# DESCRIPTION OF THE TASK
Check every line of the entries below for "bare", and copy the lines that have it.

# RECORDS SHOWN
Relaxed structures: LaMnFeGe2

A uniaxial stress strained LaMnFeGe2 along [110]. Positive strain is tensile. The atoms and the rest of the lattice relaxed, so that the only stress is the imposed one.

LaMnFeGe2 (I-4m2), +1.5% uniaxial strain along [110], spin-polarized, relaxed in PBE (Quantum ESPRESSO) (doubtful):
{"group": "F222", "cell": {"a": 5.852, "b": 5.915, "c": 10.547}, "sites": [["Fe", "4d", 0.25, 0.25, 0.75], ["Ge", "8g", 0, 0, 0.3699], ["La", "4a", 0, 0, 0], ["Mn", "4c", 0.25, 0.25, 0.25]]}

LaMnFeGe2 (I-4m2), +3% uniaxial strain along [110], spin-polarized, relaxed in PBE (Quantum ESPRESSO) (doubtful):
{"group": "F222", "cell": {"a": 5.869, "b": 6.002, "c": 10.457}, "sites": [["Fe", "4d", 0.25, 0.25, 0.75], ["Ge", "8g", 0, 0, 0.3694], ["La", "4a", 0, 0, 0], ["Mn", "4c", 0.25, 0.25, 0.25]]}

LaMnFeGe2 (I-4m2), +4.5% uniaxial strain along [110], spin-polarized, relaxed in PBE (Quantum ESPRESSO) (doubtful):
{"group": "F222", "cell": {"a": 5.884, "b": 6.09, "c": 10.381}, "sites": [["Fe", "4d", 0.25, 0.25, 0.75], ["Ge", "8g", 0, 0, 0.3689], ["La", "4a", 0, 0, 0], ["Mn", "4c", 0.25, 0.25, 0.25]]}

LaMnFeGe2 (I-4m2), +4.5% uniaxial strain along [110], other dimensions held, spin-polarized, relaxed in PBE (Quantum ESPRESSO):
{"group": "F222", "cell": {"a": 5.828, "b": 6.09, "c": 10.656}, "sites": [["Fe", "4d", 0.25, 0.25, 0.75], ["Ge", "8g", 0, 0, 0.3691], ["La", "4a", 0, 0, 0], ["Mn", "4c", 0.25, 0.25, 0.25]]}

Relaxed structures: MoPt2Cu

Films of MoPt2Cu with (110) faces were cut to different thicknesses. Each has the bulk's composition, and bare surfaces. The in-plane lattice was held at the bulk's, and all atoms relaxed.

The (110) surface of MoPt2Cu (P4/mmm), 3.9 Å film, relaxed in r2SCAN:
8
Lattice="7.4913 0 0 0 3.9061 0 0 0 14.9455" pbc="T T F"
Pt 1.89 0 6.488
Pt 5.602 0 6.488
Cu 3.746 1.953 6.619
Mo 0 1.953 6.655
Mo 0 0 8.291
Cu 3.746 0 8.327
Pt 1.89 1.953 8.458
Pt 5.602 1.953 8.458

The (110) surface of MoPt2Cu (P4/mmm), 3.9 Å film, relaxed in PBEsol:
8
Lattice="7.4506 0 0 0 3.8861 0 0 0 14.9455" pbc="T T F"
Pt 1.888 0 6.506
Pt 5.562 0 6.506
Cu 3.725 1.943 6.6
Mo 0 1.943 6.653
Mo 0 0 8.293
Cu 3.725 0 8.346
Pt 1.888 1.943 8.439
Pt 5.562 1.943 8.439

The (110) surface of MoPt2Cu (P4/mmm), 5.8 Å film, relaxed in r2SCAN:
12
Lattice="7.4913 0 0 0 3.9061 0 0 0 16.8909" pbc="T T F"
Pt 1.855 0 6.478
Pt 5.636 0 6.478
Mo 0 1.953 6.595
Cu 3.746 1.953 6.575
Mo 0 0 8.445
Cu 3.746 0 8.445
Pt 1.895 1.953 8.445
Pt 5.597 1.953 8.445
Mo 0 1.953 10.296
Cu 3.746 1.953 10.316
Pt 1.855 0 10.413
Pt 5.636 0 10.413

The (110) surface of MoPt2Cu (P4/mmm), 5.8 Å film, relaxed in PBEsol:
12
Lattice="7.4506 0 0 0 3.8861 0 0 0 16.8909" pbc="T T F"
Pt 1.857 0 6.499
Pt 5.594 0 6.499
Mo 0 1.943 6.6
Cu 3.725 1.943 6.575
Mo 0 0 8.445
Cu 3.725 0 8.445
Pt 1.885 1.943 8.445
Pt 5.565 1.943 8.445
Mo 0 1.943 10.291
Cu 3.725 1.943 10.315
Pt 1.857 0 10.392
Pt 5.594 0 10.392

The (110) surface of MoPt2Cu (P4/mmm), 7.8 Å film, relaxed in r2SCAN:
16
Lattice="7.4913 0 0 0 3.9061 0 0 0 18.8364" pbc="T T F"
Pt 1.942 0 6.505
Pt 5.55 0 6.505
Cu 3.746 1.953 6.534
Mo 0 1.953 6.593
Mo 0 0 8.29
Cu 3.746 0 8.423
Pt 1.91 1.953 8.454
Pt 5.581 1.953 8.454
Pt 1.91 0 10.382
Pt 5.581 0 10.382
Cu 3.746 1.953 10.413
Mo 0 1.953 10.546
Mo 0 0 12.243
Cu 3.746 0 12.302
Pt 1.942 1.953 12.331
Pt 5.55 1.953 12.331

The (110) surface of MoPt2Cu (P4/mmm), 7.8 Å film, relaxed in PBEsol:
16
Lattice="7.4506 0 0 0 3.8861 0 0 0 18.8364" pbc="T T F"
Pt 1.921 0 6.527
Pt 5.53 0 6.527
Cu 3.725 1.943 6.543
Mo 0 1.943 6.606
Mo 0 0 8.329
Cu 3.725 0 8.426
Pt 1.9 1.943 8.457
Pt 5.55 1.943 8.457
Pt 1.9 0 10.379
Pt 5.55 0 10.379
Cu 3.725 1.943 10.41
Mo 0 1.943 10.507
Mo 0 0 12.23
Cu 3.725 0 12.293
Pt 1.921 1.943 12.31
Pt 5.53 1.943 12.31

Relaxed structures: MnP

Films of MnP with (001) faces were cut to different thicknesses. Each has the bulk's composition, and bare surfaces. The in-plane lattice was held at the bulk's, and all atoms relaxed.

MnP (Pnma), spin-polarized, relaxed in PBEsol (GPAW):
{"group": "Pnma", "cell": {"a": 5.156, "b": 3.09, "c": 5.809}, "sites": [["Mn", "4c", 0.0051, 0.25, 0.8045], ["P", "4c", 0.1857, 0.25, 0.4322]]}

MnP (Pnma), spin-polarized, relaxed in LDA (CP2K):
{"group": "Pnma", "cell": {"a": 5.099, "b": 3.078, "c": 5.743}, "sites": [["Mn", "4c", 0.005, 0.25, 0.8044], ["P", "4c", 0.1872, 0.25, 0.431]]}

The (001) surface of MnP (Pnma), 5.8 Å film, spin-polarized, relaxed in PBEsol (GPAW):
8
Lattice="5.1558 0 0 0 3.0896 0 0 0 18.0104" pbc="T T F"
P 3.572 0.772 6.452
Mn 5.062 2.317 7.311
Mn 2.592 2.317 7.825
P 1.042 0.772 8.549
P 4.113 2.317 9.461
Mn 2.564 0.772 10.185
Mn 0.094 0.772 10.699
P 1.583 2.317 11.558

The (001) surface of MnP (Pnma), 5.8 Å film, spin-polarized, relaxed in LDA (CP2K):
8
Lattice="5.099 0 0 0 3.0777 0 0 0 18.0104" pbc="T T F"
P 3.54 0.769 6.485
Mn 5.008 2.308 7.342
Mn 2.569 2.308 7.839
P 1.051 0.769 8.54
P 4.048 2.308 9.47
Mn 2.53 0.769 10.171
Mn 0.091 0.769 10.669
P 1.559 2.308 11.525

The (001) surface of MnP (Pnma), 8.7 Å film, spin-polarized, relaxed in PBEsol (GPAW):
12
Lattice="5.1558 0 0 0 3.0896 0 0 0 20.9076" pbc="T T F"
P 3.565 0.772 6.472
Mn 5.077 2.317 7.283
Mn 2.577 2.317 7.834
P 0.998 0.772 8.598
P 4.16 2.317 9.421
Mn 2.599 0.772 10.155
Mn 0.021 0.772 10.752
P 1.582 2.317 11.486
P 3.576 0.772 12.31
Mn 5.155 2.317 13.073
Mn 2.499 2.317 13.625
P 0.988 0.772 14.435

The (001) surface of MnP (Pnma), 11.6 Å film, spin-polarized, relaxed in PBEsol (GPAW):
16
Lattice="5.1558 0 0 0 3.0896 0 0 0 23.8047" pbc="T T F"
P 3.564 0.772 6.469
Mn 5.077 2.317 7.274
Mn 2.577 2.317 7.831
P 0.994 0.772 8.584
P 4.168 2.317 9.415
Mn 2.594 0.772 10.146
Mn 0.027 0.772 10.761
P 1.617 2.317 11.512
P 3.539 0.772 12.293
Mn 5.129 2.317 13.044
Mn 2.561 2.317 13.659
P 0.988 0.772 14.389
P 4.162 2.317 15.22
Mn 2.579 0.772 15.973
Mn 0.079 0.772 16.531
P 1.592 2.317 17.336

# ANSWER BELOW
Films of MoPt2Cu with (110) faces were cut to different thicknesses. Each has the bulk's composition, and bare surfaces. The in-plane lattice was held at the bulk's, and all atoms relaxed.
Films of MnP with (001) faces were cut to different thicknesses. Each has the bulk's composition, and bare surfaces. The in-plane lattice was held at the bulk's, and all atoms relaxed.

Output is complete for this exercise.